Turtle in Paradise, by Jennifer Holm.  Random House, 2010, 177 pages plus historical notes. 

turtle-in-paradise

Reading level: Middle Grades, ages 8-10

Recommended for: Ages 10-12

Bottom Line: Turtle In Paradise is a mostly lighthearted tale told in a winning style by a winner of multiple Newbery honor awards.

Turtle’s nickname comes from her hard shell; unlike her mother, she’s not one for sentimentality: Everyone thinks children are sweet as Necco Wafers, but I’ve lived long enough to know the truth: kids are rotten. The only difference between grown-ups and kids is that grown-ups go to jail for murder. Kids get away with it. Turtle could pass for a good Calvinist for this observation, but her softening process will soon begin. It’s 1935 and jobs are scarce in New Jersey–so, when her mother lands a position as live-in housekeeper for a woman who doesn’t like kids, Turtle is sent to stay with her aunt and uncle in Key West, Florida–a place that looks to her like a broken chair that’s been left out in the sun to rot.  She soon falls in with the Diaper Gang, a group of her boy cousins and their friends who earn candy by taking care of fussy babies.  Their baby-sitting method is to haul the infants around in a wagon all day, parking the wagon in the shade when they want to get into mischief.  Boys could be boys back then with no consequences, getting into fights and playing practical jokes and taunting pathetic old men in the street. (The difference being that in those days, they generally grew out of it.)  Those were also the days when a kid could find a treasure map in a termite-riddled piece of furniture, “borrow” a rum-runner’s motor boat, and follow the map to a chest of pirate gold on a small island of the Keys. But a kid must also survive life-threatening situations, like being stranded on the island during the deadly Labor Day hurricane of 1935 “with a bunch of dumb boys,” where all Turtle can think of to lighten things up is singing “The Good Ship Lollipop.”

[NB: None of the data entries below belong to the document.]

{"compound": "IrMo gate electrode on amorphous SiO2", "method": "ML-r2SCAN", "remark": "a learned potential made the glass", "ideal work of separation with unrelaxed surfaces [J m⁻²]": 1.4}
{"compound": "PbSi3 gate electrode on amorphous HfO2", "method": "ML-r2SCAN", "remark": "a learned potential made the glass", "ideal work of separation with unrelaxed surfaces [J m⁻²]": 1.0}
{"compound": "Tc3Sn gate electrode on amorphous SiO2", "method": "ML-r2SCAN", "remark": "a learned potential made the glass", "ideal work of separation with unrelaxed surfaces [J m⁻²]": 0.2}
{"compound": "CoGa gate electrode on amorphous Al2O3", "method": "ML-r2SCAN", "remark": "a learned potential made the glass", "ideal work of separation with unrelaxed surfaces [J m⁻²]": 0.7}
{"compound": "crystalline ZnMo gate electrode on amorphous ZrO2, with 4.5 O/nm² at the interface", "method": "ML-r2SCAN", "remark": "a learned potential made the glass", "ideal work of separation with unrelaxed surfaces [J m⁻²]": 2.8}
{"compound": "MoRe gate electrode on amorphous ZrO2, with 2 O/nm² at the interface", "method": "ML-r2SCAN", "remark": "a learned potential made the glass", "ideal work of separation with unrelaxed surfaces [J m⁻²]": 3.2}
{"compound": "crystalline Ru3Ni gate electrode on amorphous ZrO2", "method": "ML-r2SCAN", "remark": "a learned potential made the glass", "ideal work of separation with unrelaxed surfaces [J m⁻²]": 1.6}
{"compound": "Tc3Ti gate electrode on amorphous HfO2, with 2 O/nm² at the interface", "method": "ML-r2SCAN", "remark": "a learned potential made the glass", "ideal work of separation with unrelaxed surfaces [J m⁻²]": 3.2}
{"compound": "Mn3Ta on amorphous SiO2", "method": "ML-r2SCAN", "remark": "a learned potential made the glass", "ideal work of separation with unrelaxed surfaces [J m⁻²]": 1.9}
{"compound": "Bi3Co gate electrode on amorphous Al2O3, with 7 O/nm² at the interface", "method": "ML-r2SCAN", "remark": "a learned potential made the glass", "ideal work of separation with unrelaxed surfaces [J m⁻²]": 1.8}
{"compound": "Ni3Ca on amorphous HfO2", "method": "ML-r2SCAN", "remark": "a learned potential made the glass", "ideal work of separation with unrelaxed surfaces [J m⁻²]": 2.6}
{"compound": "crystalline Mo3ScN4 gate electrode on amorphous ZrO2, with 7 O/nm² at the interface", "method": "ML-r2SCAN", "remark": "a learned potential made the glass", "ideal work of separation with unrelaxed surfaces [J m⁻²]": 3.9}
{"compound": "crystalline Zr3RuC4 gate electrode on amorphous Al2O3, with 2 O/nm² at the interface", "method": "ML-r2SCAN", "remark": "a learned potential made the glass", "ideal work of separation with unrelaxed surfaces [J m⁻²]": 3.0}
{"compound": "Pd3Ta on amorphous SiO2", "method": "ML-r2SCAN", "remark": "a learned potential made the glass", "ideal work of separation with unrelaxed surfaces [J m⁻²]": 0.5}
{"compound": "ZrMo gate electrode on amorphous ZrO2", "method": "ML-r2SCAN", "remark": "a learned potential made the glass", "ideal work of separation with unrelaxed surfaces [J m⁻²]": 3.8}
{"compound": "Sn3Y gate electrode on amorphous SiO2", "method": "ML-r2SCAN", "remark": "a learned potential made the glass", "ideal work of separation with unrelaxed surfaces [J m⁻²]": 0.3}
{"compound": "CaY on amorphous HfO2 with 7 O/nm² between them", "method": "ML-r2SCAN", "remark": "a learned potential made the glass", "ideal work of separation with unrelaxed surfaces [J m⁻²]": 3.4}
{"compound": "Ba3In gate electrode on amorphous HfO2", "method": "ML-r2SCAN", "remark": "a learned potential made the glass", "ideal work of separation with unrelaxed surfaces [J m⁻²]": 2.4}
{"compound": "crystalline Pt3Nb gate electrode on amorphous ZrO2", "method": "ML-r2SCAN", "remark": "a learned potential made the glass", "ideal work of separation with unrelaxed surfaces [J m⁻²]": 3.1}
{"compound": "CdLu gate electrode on amorphous ZrO2", "method": "ML-r2SCAN", "remark": "a learned potential made the glass", "ideal work of separation with unrelaxed surfaces [J m⁻²]": 3.6}
{"compound": "crystalline Zr3TaC4 on amorphous HfO2 with 7 O/nm² between them", "method": "ML-r2SCAN", "remark": "a learned potential made the glass", "ideal work of separation with unrelaxed surfaces [J m⁻²]": 2.4}
{"compound": "crystalline WYN2 gate electrode on amorphous ZrO2", "method": "ML-r2SCAN", "remark": "a learned potential made the glass", "ideal work of separation with unrelaxed surfaces [J m⁻²]": 2.6}
{"compound": "crystalline NiRu gate electrode on amorphous ZrO2, with 7 O/nm² at the interface", "method": "ML-r2SCAN", "remark": "a learned potential made the glass", "ideal work of separation with unrelaxed surfaces [J m⁻²]": 2.0}
{"compound": "W3N on amorphous ZrO2", "method": "ML-r2SCAN", "remark": "a learned potential made the glass", "ideal work of separation with unrelaxed surfaces [J m⁻²]": 2.7}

She and her cousins are rescued of course, and the reader may soon feel a Hollywood ending coming on.  But Hollywood comes to a screeching halt when Mama’s beau Archie is spotted boarding a boat for Cuba–alone, except for Turtle’s share of the treasure. When her mother falls apart at the news Turtle discovers her vulnerability: I do have a soft spot. It’s Mama.  But during the summer she has acquired plenty of family who aren’t going anywhere, and some of them are as sweet as Necco Wafers.  Turtle’s cynical attitude isn’t really explored and the boys’ casual cruelties and practical jokes are never corrected. Responsible parents can use their judgment, though–it’s not the business of fiction to teach lessons, but first to entertain (without harm), and second to explore the endless variations and possibilities of this life we’ve been given.  American literature fans will be tickled to recognize an appearance by Ernest Hemingway.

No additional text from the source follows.